Task goal
For the entries that follow, restate word for word the line containing "measurements | -12.9 |", the line containing "measurements | -25.2 |", and every line that lies between them.

☆ ☆ ☆ ☆

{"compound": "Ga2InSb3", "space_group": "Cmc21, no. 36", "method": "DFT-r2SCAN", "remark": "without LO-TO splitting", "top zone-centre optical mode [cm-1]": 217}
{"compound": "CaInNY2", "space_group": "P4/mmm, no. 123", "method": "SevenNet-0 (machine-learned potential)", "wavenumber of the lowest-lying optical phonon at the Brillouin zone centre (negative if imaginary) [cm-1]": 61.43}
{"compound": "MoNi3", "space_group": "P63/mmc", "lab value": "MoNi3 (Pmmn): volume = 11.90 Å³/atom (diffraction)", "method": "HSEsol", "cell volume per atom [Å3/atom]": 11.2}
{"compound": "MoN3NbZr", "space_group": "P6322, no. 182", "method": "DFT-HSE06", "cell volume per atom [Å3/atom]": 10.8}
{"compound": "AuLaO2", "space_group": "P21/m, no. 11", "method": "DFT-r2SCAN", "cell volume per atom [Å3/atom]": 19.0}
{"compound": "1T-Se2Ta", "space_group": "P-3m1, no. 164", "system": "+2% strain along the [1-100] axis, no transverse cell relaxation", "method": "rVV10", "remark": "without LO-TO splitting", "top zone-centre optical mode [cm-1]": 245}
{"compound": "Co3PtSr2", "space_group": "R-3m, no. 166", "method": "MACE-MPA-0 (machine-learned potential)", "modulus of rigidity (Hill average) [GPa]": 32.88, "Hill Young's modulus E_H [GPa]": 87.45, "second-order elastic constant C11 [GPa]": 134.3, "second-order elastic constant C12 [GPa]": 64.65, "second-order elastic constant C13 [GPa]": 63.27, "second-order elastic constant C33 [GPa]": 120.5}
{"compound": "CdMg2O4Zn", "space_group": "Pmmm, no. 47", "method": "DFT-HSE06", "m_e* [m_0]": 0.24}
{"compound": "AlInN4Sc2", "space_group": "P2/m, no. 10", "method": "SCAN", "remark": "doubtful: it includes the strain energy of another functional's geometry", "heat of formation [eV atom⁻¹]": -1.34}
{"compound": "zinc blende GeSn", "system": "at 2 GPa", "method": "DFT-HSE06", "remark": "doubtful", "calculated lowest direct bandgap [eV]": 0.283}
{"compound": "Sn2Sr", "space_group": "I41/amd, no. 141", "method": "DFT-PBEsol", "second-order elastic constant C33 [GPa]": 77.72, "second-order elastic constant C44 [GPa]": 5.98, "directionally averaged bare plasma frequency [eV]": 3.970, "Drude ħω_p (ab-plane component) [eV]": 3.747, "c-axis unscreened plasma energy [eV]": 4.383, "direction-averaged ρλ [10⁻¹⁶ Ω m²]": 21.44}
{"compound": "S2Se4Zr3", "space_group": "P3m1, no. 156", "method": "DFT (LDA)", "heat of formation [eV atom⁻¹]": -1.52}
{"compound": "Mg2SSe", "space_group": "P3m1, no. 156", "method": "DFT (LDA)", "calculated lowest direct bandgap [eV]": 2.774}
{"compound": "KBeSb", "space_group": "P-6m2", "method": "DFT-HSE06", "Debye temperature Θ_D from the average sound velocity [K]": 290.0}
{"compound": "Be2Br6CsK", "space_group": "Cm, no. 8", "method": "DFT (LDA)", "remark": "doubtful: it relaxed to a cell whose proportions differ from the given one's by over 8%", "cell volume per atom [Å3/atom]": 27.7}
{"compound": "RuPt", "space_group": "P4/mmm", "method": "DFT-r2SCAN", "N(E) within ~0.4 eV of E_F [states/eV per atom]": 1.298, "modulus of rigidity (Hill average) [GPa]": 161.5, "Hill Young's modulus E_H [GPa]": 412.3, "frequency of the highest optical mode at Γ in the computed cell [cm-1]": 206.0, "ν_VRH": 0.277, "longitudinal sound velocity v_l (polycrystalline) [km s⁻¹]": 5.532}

☆ ☆ ☆ ☆

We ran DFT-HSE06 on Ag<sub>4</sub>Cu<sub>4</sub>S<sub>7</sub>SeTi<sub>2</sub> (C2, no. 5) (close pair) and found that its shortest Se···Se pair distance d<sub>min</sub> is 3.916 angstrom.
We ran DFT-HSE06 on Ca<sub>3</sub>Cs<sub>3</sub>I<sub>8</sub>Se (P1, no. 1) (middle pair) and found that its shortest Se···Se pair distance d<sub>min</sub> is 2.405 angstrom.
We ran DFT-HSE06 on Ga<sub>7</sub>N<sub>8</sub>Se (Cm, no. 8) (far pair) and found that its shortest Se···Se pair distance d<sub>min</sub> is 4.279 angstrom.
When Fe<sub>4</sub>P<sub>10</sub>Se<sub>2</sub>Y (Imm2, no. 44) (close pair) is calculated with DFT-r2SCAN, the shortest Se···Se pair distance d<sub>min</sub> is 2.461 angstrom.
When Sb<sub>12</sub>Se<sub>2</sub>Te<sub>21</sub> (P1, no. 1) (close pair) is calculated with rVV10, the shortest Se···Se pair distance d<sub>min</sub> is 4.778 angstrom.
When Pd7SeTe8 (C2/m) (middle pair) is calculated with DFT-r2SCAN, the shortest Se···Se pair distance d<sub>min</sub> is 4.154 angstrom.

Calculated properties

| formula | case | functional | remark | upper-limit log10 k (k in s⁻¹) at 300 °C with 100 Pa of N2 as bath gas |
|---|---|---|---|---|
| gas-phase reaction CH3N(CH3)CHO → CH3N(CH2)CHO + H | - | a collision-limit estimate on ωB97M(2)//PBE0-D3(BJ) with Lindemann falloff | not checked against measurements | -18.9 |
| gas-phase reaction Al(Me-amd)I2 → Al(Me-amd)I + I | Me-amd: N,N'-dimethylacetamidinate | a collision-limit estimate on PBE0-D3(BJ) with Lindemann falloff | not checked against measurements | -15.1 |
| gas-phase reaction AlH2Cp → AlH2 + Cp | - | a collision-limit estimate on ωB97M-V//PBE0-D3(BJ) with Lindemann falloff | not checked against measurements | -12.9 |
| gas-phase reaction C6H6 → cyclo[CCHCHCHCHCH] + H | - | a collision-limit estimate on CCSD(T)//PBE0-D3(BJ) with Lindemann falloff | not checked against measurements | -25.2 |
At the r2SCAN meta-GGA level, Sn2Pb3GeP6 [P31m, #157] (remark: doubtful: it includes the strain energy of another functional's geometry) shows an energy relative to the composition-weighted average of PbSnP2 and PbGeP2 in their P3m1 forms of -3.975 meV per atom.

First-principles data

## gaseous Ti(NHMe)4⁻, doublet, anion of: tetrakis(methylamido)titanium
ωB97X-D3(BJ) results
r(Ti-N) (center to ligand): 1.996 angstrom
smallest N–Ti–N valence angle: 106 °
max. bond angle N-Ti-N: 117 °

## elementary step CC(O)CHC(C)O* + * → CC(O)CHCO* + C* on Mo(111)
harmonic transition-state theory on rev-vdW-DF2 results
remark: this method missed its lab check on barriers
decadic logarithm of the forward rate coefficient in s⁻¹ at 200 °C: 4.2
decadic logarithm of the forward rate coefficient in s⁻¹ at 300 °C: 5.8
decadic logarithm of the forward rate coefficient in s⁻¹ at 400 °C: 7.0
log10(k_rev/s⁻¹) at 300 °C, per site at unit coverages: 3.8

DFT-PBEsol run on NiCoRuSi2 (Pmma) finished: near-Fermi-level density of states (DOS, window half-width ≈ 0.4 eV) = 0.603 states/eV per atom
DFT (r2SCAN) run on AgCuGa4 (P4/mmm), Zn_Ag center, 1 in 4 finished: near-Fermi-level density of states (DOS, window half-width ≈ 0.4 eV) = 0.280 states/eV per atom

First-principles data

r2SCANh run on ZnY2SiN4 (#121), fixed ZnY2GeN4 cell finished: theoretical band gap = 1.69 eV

☆ ☆ ☆ ☆

Exercise output
| gas-phase reaction AlH2Cp → AlH2 + Cp | - | a collision-limit estimate on ωB97M-V//PBE0-D3(BJ) with Lindemann falloff | not checked against measurements | -12.9 |
| gas-phase reaction C6H6 → cyclo[CCHCHCHCHCH] + H | - | a collision-limit estimate on CCSD(T)//PBE0-D3(BJ) with Lindemann falloff | not checked against measurements | -25.2 |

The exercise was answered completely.